YOUR SOLIN GENERATED RECIPE
Blueberry Ricotta Pancakes with Maple Syrup
Griddled pancakes made with creamy ricotta and bursting blueberries, served with a dollop of tangy yogurt and a drizzle of amber maple syrup.
INGREDIENTS
0.5 cup part-skim ricotta cheese
0.5 cup liquid egg whites
0.33 cup oat flour
0.5 cup non-fat Greek yogurt
0.5 cup fresh blueberries
0.5 tbsp pure maple syrup
0.5 tsp vanilla extract
0.5 tsp baking powder
1 pinch sea salt
0.25 tsp ghee
PREPARATION
In a medium bowl, whisk together the part-skim ricotta cheese, liquid egg whites, vanilla extract, and half of the non-fat Greek yogurt until the mixture is smooth and well-combined.
Gently stir in the oat flour, baking powder, and sea salt until a thick batter forms, being careful not to overmix the ingredients.

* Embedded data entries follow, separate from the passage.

First-principles data

compound & case & functional & remark & result \\
\hline
Cu self-diffusion along the coincidence interface of Cu(111) with two sheets of graphene & 12:13 surface unit cell match, twist angle 16.1°, graphene strain -1.5% and -1.5% & rev-vdW-DF2 & the same calculation in r2SCAN missed its lab check; an idealized interface & migration barrier of the Cu vacancy (along [-101]) 0.57 eV; migration barrier of the Cu vacancy (along [1-21]) 0.57 eV; migration barrier of the Cu self-interstitial (along [-101]) 0.04 eV; migration barrier of the Cu self-interstitial (along [1-21]) 0.04 eV \\
self-diffusion of copper along the Σ5 (210)[001] symmetric tilt boundary in fcc copper & - & r2SCAN & this method missed its lab check & migration barrier of the Cu vacancy (along [001]) 0.32 eV; migration barrier of the Cu vacancy (along [1-20]) 0.35 eV; migration barrier of the Cu self-interstitial (along [001]) 0.51 eV; migration barrier of the Cu self-interstitial (along [1-20]) 0.74 eV \\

First-principles data

| crystal | system | functional | result |
|---|---|---|---|
| the product complex of the gas-phase abstraction MoO2Cl2 + H → MoO2Cl + HCl | doublet | ωB97X-D3(BJ) | Mo–Cl distance (bond broken in the reaction) 2.53 angstrom; Mayer bond index of the Mo-Cl bond that the reaction cleaves 0.44; d(H–Cl) for the bond formed by the reaction 1.30 angstrom; hydrogen-chlorine bond order from Mayer analysis for the bond that the reaction forms 0.89 |
| exchange reaction MoCl5(g) + Si2H6(g) → MoHCl4(g) + SiH3SiH2Cl(g) | - | ωB97X-D3(BJ) | bond length r(Mo–Cl) (reactant 1, reacting bond) 2.28 angstrom; Mayer bond order of the reacting Mo-Cl bond in the first reactant 1.13; Hirshfeld partial charge on the Mo atom of the first reactant 0.65 e; R_Si–H (reacting bond in reactant 2) 1.49 angstrom; MBO(Si–H) for the reacting bond in the second reactant 0.95; q_Hirshfeld(Si) at the reaction site in reactant 2 0.2 e |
First-principles data

| Crystal | Space group | System | Functional | Remark | Result |
|---|---|---|---|---|---|
| H at an interstitial site in amorphous Ga-Zn oxide (Ga:Zn = 2:1 at. ratio) | - | mean across sites | HSE06 (relaxed in HSE06) | a learned potential made the glass; probably too shallow; leaves out levels buried in the valence band, so may be too shallow | EKS(H, occupied) − EC at charge state -1 -2.71 eV |
| tungsten cobalt boride (WCoB) | #62 | crystal structure from r2SCAN, cell edges b, a, c in order of increasing length | r2SCAN + spin-orbit coupling + Boltzmann transport with a constant relaxation time | the same calculation in r2SCAN missed its lab check on Hall coefficients for a constant mean free path | low-field ordinary Hall constant at 295 K for a field applied along the a direction (positive if hole-like) 3.99 ×10⁻¹⁰ m³/C; ordinary RH at 295 K (H ∥ b, low-field limit, negative if electron-like) 9.70 ×10⁻¹⁰ m³/C; initial slope dρ_H/dB of the ordinary Hall resistivity at 295 K for B ∥ c (negative if electron-like) -16.6 ×10⁻¹⁰ m³/C; directional mean of the ordinary Hall coefficient for ωcτ ≪ 1 at 295 K (RH < 0 for electrons) -0.958 ×10⁻¹⁰ m³/C |
| gaseous HfF4(PH3) | - | name: tetrafluoro(phosphine)hafnium | ωB97M-V//ωB97X-D3(BJ) | - | Hf 5d character of the excess-electron orbital in the relaxed anion 29 %; H 1s character of the excess-electron orbital in the relaxed anion 24 %; P 3p character of the excess-electron orbital in the relaxed anion 18 %; Hf 6s character of the excess-electron orbital in the relaxed anion 8 %; F 2p character of the excess-electron orbital in the relaxed anion 4 %; contribution from outside the free atoms' occupied shells to the extra electron's orbital in the optimised anion 15 % |
| B on Si's site with added H near the interface of HfO2/SiO2 on Si0.75Ge0.25(001) strained to Si | - | depth 3.1 Å in Si0.75Ge0.25 from interface 1, upper Si0.75Ge0.25(001)/SiO2 interface | r²SCAN | one site in one model; not checked against measurements | E_pass (vs. H2 molecules, EF at Si0.75Ge0.25 midgap, exothermic if negative) 0.56 eV |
Simulation summary

[GW (G₀W₀@r²SCAN)] In3Ga3PAs5 in Pm, neutral antisite In on the Ga sublattice (site 2 of 3), 24-atom cell: calculated widest gap near the Fermi level = 0.957 eV, calculated gap between filled and empty levels = 0.957 eV
[r2SCAN] MgCdTe2 (magnesium cadmium telluride) in Cm, Zn on the Cd site (site 1 of 2), 1 in 12: calculated widest gap near the Fermi level = 2.048 eV, calculated gap between filled and empty levels = 2.048 eV
[HSE06] SnSSe, Bi substituting for S in a sheet, 1 in 12: calculated widest gap near the Fermi level = 0.816 eV, calculated gap between filled and empty levels = 0.816 eV, net spin moment of the cell = 1 μB, largest spin moment on one atom = 0.339 μB
[HSE06] Cd5HgTe6 (cadmium mercury telluride) in R3: calculated widest gap near the Fermi level = 1.232 eV, calculated gap between filled and empty levels = 1.232 eV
Simulation summary

At the PBEsol level, cubic Ag3PS4 in P-43m ((111)-plane biaxial strain: +0.5%) shows an average volume per atom of 21.0 Å^3/atom. Experiment gives unstrained Ag3PS4 (Pmn21) a volume of 21.32 Å³/atom (diffraction).
According to r2SCAN, cubic Ag3TaTe4 in P-43m has an average volume per atom of 33.5 Å^3/atom.
According to HSE06, monoclinic AuAgSb4 in P2/m has an average volume per atom of 25.1 Å^3/atom.
At the HSE06 level, monoclinic Pb7Sn3 in C2/m shows an average volume per atom of 29.9 Å^3/atom.
According to PBEsol, monoclinic Ge2STe in Cm ((100)-plane biaxial strain: +1.5%) has an average volume per atom of 23.1 Å^3/atom.
According to r2SCAN, In2Al4P3As3 in P3m1 (-1% biaxial strain in the (0001) plane) has an average volume per atom of 23.1 Å^3/atom.
At the optB88-vdW level, monoclinic MgAg2SnSSe3 in Cm shows an average volume per atom of 26.9 Å^3/atom.
According to BEEF-vdW, rhombohedral SnCu in R-3m has an average volume per atom of 19.8 Å^3/atom. Experimentally, SnCu (P63/mmc) has a volume of 19.33 Å³/atom (diffraction).
At the PET-OMat-S (machine-learned potential) level, tetragonal Rb2CrBr4 in I4/mmm shows an average volume per atom of 35.0 Å^3/atom.
According to LDA, monoclinic KNaHOCl in Pm has an average volume per atom of 16.4 Å^3/atom.
At the r2SCAN level, tetragonal RuRhAu2 in I-4m2 shows an average volume per atom of 15.4 Å^3/atom.
At the HSE06 level, monoclinic Mg4VPAs6 in Cm shows an average volume per atom of 24.6 Å^3/atom.
According to HSE06, monoclinic Ca2O2Cl3 in C2/m (-1% [100] uniaxial strain) has an average volume per atom of 23.0 Å^3/atom.
At the r2SCAN level, monoclinic ScHf3Zr in Cm shows an average volume per atom of 22.8 Å^3/atom.
At the HSE06 level, tetragonal SrAg2S2 in I4_1/amd (-1% [110] uniaxial strain) shows an average volume per atom of 24.2 Å^3/atom.
According to HSE06, hexagonal WMoTiC3 in P-6 has an average volume per atom of 10.3 Å^3/atom.
According to LDA, tetragonal Hf2Te in I4/mmm has an average volume per atom of 20.8 Å^3/atom.
At the HSE06 level, orthorhombic WRu2Ir in Cmcm shows an average volume per atom of 13.9 Å^3/atom.
According to PBEsol, tetragonal PdFeOTe in P4/nmm (at p = 1.5 GPa) has an average volume per atom of 15.3 Å^3/atom.
At the r2SCAN level, rhombohedral Cu3Pd in R-3m shows an average volume per atom of 12.6 Å^3/atom. Experiment gives Cu3Pd (P4/mmm) a volume of 12.50 Å³/atom (diffraction).
According to rVV10, trigonal Hf2Se3Te in P3m1 (-0.75% [1-100] uniaxial strain) has an average volume per atom of 27.0 Å^3/atom.
At the PET-OMat-S (machine-learned potential) level, monoclinic Si in C2/m (at p = 2 GPa) shows an average volume per atom of 20.7 Å^3/atom. Experiment gives Si (Fd-3m) at ambient pressure a volume of 20.02 Å³/atom (diffraction).
According to MACE-MPA-0 (machine-learned potential), monoclinic CaGeSe2 in Pm has an average volume per atom of 25.7 Å^3/atom.
At the PBEsol level, tetragonal In2GeS in I-42d shows an average volume per atom of 27.4 Å^3/atom.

Heat the ghee in a large non-stick skillet or griddle over medium-low heat until the fat is melted and shimmering.
Spoon the batter onto the skillet to form four even pancakes, then press the fresh blueberries into the top of each round.
Cook for 3 to 4 minutes until bubbles appear on the surface and the edges are set, then flip and cook for another 2 minutes until golden brown.
Plate the pancakes and top with the remaining non-fat Greek yogurt and a drizzle of pure maple syrup before serving.